▶ **Exercise**:
In the mailing list message on parallel aggregates for string_agg and array_agg, which commit is named as having changed how ORDER BY / DISTINCT aggregation worked?

▶ **Document passage**:
↓
Re: Parallel Aggregates for string_agg and array_agg

From: Pavel Stehule <pavel(dot)stehule(at)gmail(dot)com>
To: David Rowley <dgrowleyml(at)gmail(dot)com>
Cc: PostgreSQL-development <pgsql-hackers(at)postgresql(dot)org>, Tom Lane <tgl(at)sss(dot)pgh(dot)pa(dot)us>, Robert Haas <robertmhaas(at)gmail(dot)com>, Stephen Frost <sfrost(at)snowman(dot)net>, Andres Freund <andres(at)anarazel(dot)de>, Tomas Vondra <tomas(dot)vondra(at)enterprisedb(dot)com>
Subject: Re: Parallel Aggregates for string_agg and array_agg
Date: 2022-12-27 07:48:11
Message-ID: CAFj8pRD12EyhXPZGs_q3D0HfzjxvXD4i9Wo5kGCj-3z41tmp7g@mail.gmail.com
Views: Raw Message | Whole Thread | Download mbox | Resend email
Thread:
Lists: pgsql-hackers

Hi

út 27. 12. 2022 v 6:26 odesílatel David Rowley <dgrowleyml(at)gmail(dot)com>
napsal:

> On Wed, 20 Jun 2018 at 19:08, David Rowley <david(dot)rowley(at)2ndquadrant(dot)com>
> wrote:
> > I'll submit it again when there more consensus that we want this.
>
> Waking up this old thread again. If you don't have a copy, the entire
> thread is in [1].
>
> The remaining item that seemed to cause this patch to be rejected was
> raised in [2]. The summary of that was that it might not be a good
> idea to allow parallel aggregation of string_agg() and array_agg() as
> there might be some people who rely on the current ordering they get
> without having an ORDER BY clause in the aggregate function call. Tom
> mentioned in [3] that users might not want to add an ORDER BY to their
> aggregate function because the performance of it is terrible. That
> was true up until 1349d2790 [4], where I changed how ORDER BY /
> DISTINCT aggregation worked to allow the planner to provide pre-sorted
> input rather than always having nodeAgg.c do the sorting. I think
> this removes quite a lot of the argument against the patch, but not
> all of it. So here goes testing the water on seeing if any opinions
> have changed over the past few years?
>
> A rebased patch is attached.
>

The technical part of this patch was discussed before, and there were no
objections against it.

I did some performance benchmarks and I agree with David. Sure - it can
change the ordering, but without the ORDER BY clause, the order depended
before too. And the performance with ORDER clause is not changed with and
without this patch.

I can confirm that all regress tests passed, and there are not any problems
with compilation.
↑
▶ **Data**:
↓
[HSE06 ΔSCF on r2SCAN+rVV10 geometries] (101) face of alpha-cristobalite SiO2 carrying 4.9 hydroxyls per square nanometre as single silanols, C atom (in C11H24N3Zr; bonded to H, 2 C and Zr; one of 5 alike) of reacted ZrCp(NMe2)3 (turned into C11H24N3Zr (with H from the slab, on O)), adsorbate coverage of 0.61 per nm² (remark: its lab check passed, but had no case like this; other products may be lower): carbon 1s ionisation energy referred to the adsorbate-free surface's vacuum level after calibration against a single measured line = 290.49 eV
[RPBE ΔSCF on r2SCAN+rVV10 geometries] clean Mo(110), N atom (in C10H24MoN3; bonded to C and Mo, and to 2 Mo of the surface; one of 2 alike) of reacted Mo(NtBu)2(NMe2)2 (split into C10H24MoN3 (on Mo) and C2H6N (on Mo)), adsorbate coverage of 0.65 per nm² (remark: not checked against measurements; other products may be lower): core-level N 1s binding-energy shift (relative to N bonded to C and Mo in gaseous Mo(NtBu)2(NMe2)2, after adding the adsorbate-free surface's work function) = 0.11 eV
[ωB97X-D3(BJ)] gaseous Mo(cod)(CO)⁻, doublet, anion of: carbonyl(1,5-cyclooctadiene)molybdenum: vibrational zero-point energy = 5.099 eV
[optB88-vdW//rev-vdW-DF2] CH3C(C)CH(ads) → CH3CC(ads) + CH(ads) on W(110) (remark: not checked against measurements): reaction energy relative to isolated adsorbed species, without coadsorbate interactions = -1.21 eV
[ωB97M-V//r2SCAN+rVV10] fluorinated bixbyite In2O3(111), with 3.4 F per nm², reaction In(acac)3* → In vacancy + In(acac)3(g) at a top In atom (originally bonded to 3 O and 3 F), 1.78 nm² cell (remark: not checked against measurements; a state may be metastable): ΔE_des of the etch product = 4.79 eV
[r2SCAN+rVV10] SiI4 on H-covered Ru(0001) (θ_H = 1 ML, fcc hollows), coverage 0.99 per nm², reacted: split into SiI3 (on Ru) and I (on Ru), 1 I-Si bond opened (remark: not checked against measurements; other products may be lower): reactive adsorption energy relative to the gas-phase molecule (negative = exothermic) = -1.12 eV
[optB88-vdW//r2SCAN+rVV10] amorphous Al2O3 with 7.2 OH per nm², reaction PhPO3H2 → C6H6O3P* + H* (by O-H scission; PhPO3H2 = phenylphosphonic acid), 1.11 nm² cell (remark: r2SCAN+rVV10 missed its lab check on barriers; a lower path may exist; includes a surface proton's move; one patch of a glass that a learned potential made; other bonds change too; the slab has a lower form): activation barrier from the adsorbed state = 0.85 eV
[r2SCAN meta-GGA] one added water molecule (whole or as two hydroxyls) in amorphous InGaZnO4 of low density (5.53 g/cm³), charge 0, as two hydroxyls, with O bonded to Ga at 1.87 Å, Zn at 1.94 Å, and O bonded to Zn at 2.02 Å, Zn at 2.02 Å, In at 2.42 Å (remark: a learned potential made the glass): maximum harmonic wavenumber ν̃_max of the defect atoms, host held fixed = 3178 1/cm, average Bader charge of those O atoms = -1.30 e
[r2SCAN+rVV10] 2H-MoSe2, F-on-Se substitution (F_Se): Bader charge on F for defect charge state q = +1 = -0.72 e, Bader charge on F for defect charge state q = 0 = -0.73 e, Bader charge on F for defect charge state q = -1 = -0.74 e
[B2GP-PLYP-D3(BJ)//ωB97X-D3(BJ)] gas-phase dissociative electron attachment e⁻ + SiH2(OEt) → SiH(OEt)⁻ + H (remark: not checked against measurements): thermochemical threshold at 0 K = 2.01 eV
[r2SCAN+rVV10//rev-vdW-DF2] the reaction B2* → 2 B* on Si-terminated tetragonal MoSi2(112) (remark: not checked against measurements; the surface itself rearranges; an adsorbed atom has sunk below the surface): reaction energy relative to isolated adsorbed species, without coadsorbate interactions = 0.00 eV
[HSE06-D3(BJ)//r2SCAN+rVV10] β-Si3N4(0001) bearing 6.0 NH2 groups and 6.0 NH groups per nm², reaction N-H* + Si(nPr)Cl3 → N-Si(nPr)Cl2* + HCl (first ligand exchange), 1.50 nm² surface cell (remark: r2SCAN+rVV10 missed its lab check on barriers; other bonds change too): barrier for the back reaction of the adsorbed products = 1.33 eV, energetic span δE, max(E_j − E_i) with state j after state i, desorption included = 1.10 eV
[r2SCAN+rVV10] one Li atom on a free-standing 1H-WSe2 monolayer with an Se tetravacancy, two adjacent sites vacant in both the top and bottom faces, as adsorbed (remark: this method missed its lab check): distance of the atom from the monolayer mid-plane = 2.28 Å
[r2SCAN+rVV10] single Mo atom adsorbed on the Cu(100) surface at 1/4 ML C coverage (remark: the adatom is metastable, as it's lower once it enters or rearranges the surface; the added element's arrangement is assumed): adatom–C bond length (shortest) at the most stable site = 1.85 Å, adatom z coordinate at its ground-state site, with the clean surface's topmost atom at z = 0 = 1.51 Å, QTAIM (Bader) charge at the minimum-energy site = 0.77 e, absolute value of the Hirshfeld-projected spin moment on the adatom, most stable site = 2.25 Bohr magnetons
[transition-state theory on HSE06-D3(BJ)//r2SCAN+rVV10] 2×1 reconstruction of the clean Si(001) surface, reaction Si3H8(g) → Si2H5* + SiH3* (dissociative adsorption; the two halves go to facing atoms of two dimer rows) at whichever two nearby dimer atoms give the lowest path (bare Si and bare Si), 2.36 nm² surface cell (remark: r2SCAN+rVV10 missed its lab check on barriers; a lower path may exist; a state with two lone dangling bonds may have a lower, spin-polarized form; its electronic state is in doubt): log10 of the rate coefficient in s⁻¹ for crossing the barrier out of the adsorbed state at 800 °C = 7.0, log10 of the rate coefficient in s⁻¹ for crossing the barrier out of the adsorbed state at 1000 °C = 8.0
[r2SCAN+rVV10] Sc-doped layered hexagonal AlN (12.5% of cation sites, layers held flat), zero pressure, one Al42Sc6N48 SQS: effective CN of Al = 4.7, mean bond length around Al = 1.958 Å, effective CN of Sc = 4.9, mean bond length around Sc = 2.089 Å, effective CN of N = 4.7, mean bond length around N = 1.970 Å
↑
▶ **Written response**:
1349d2790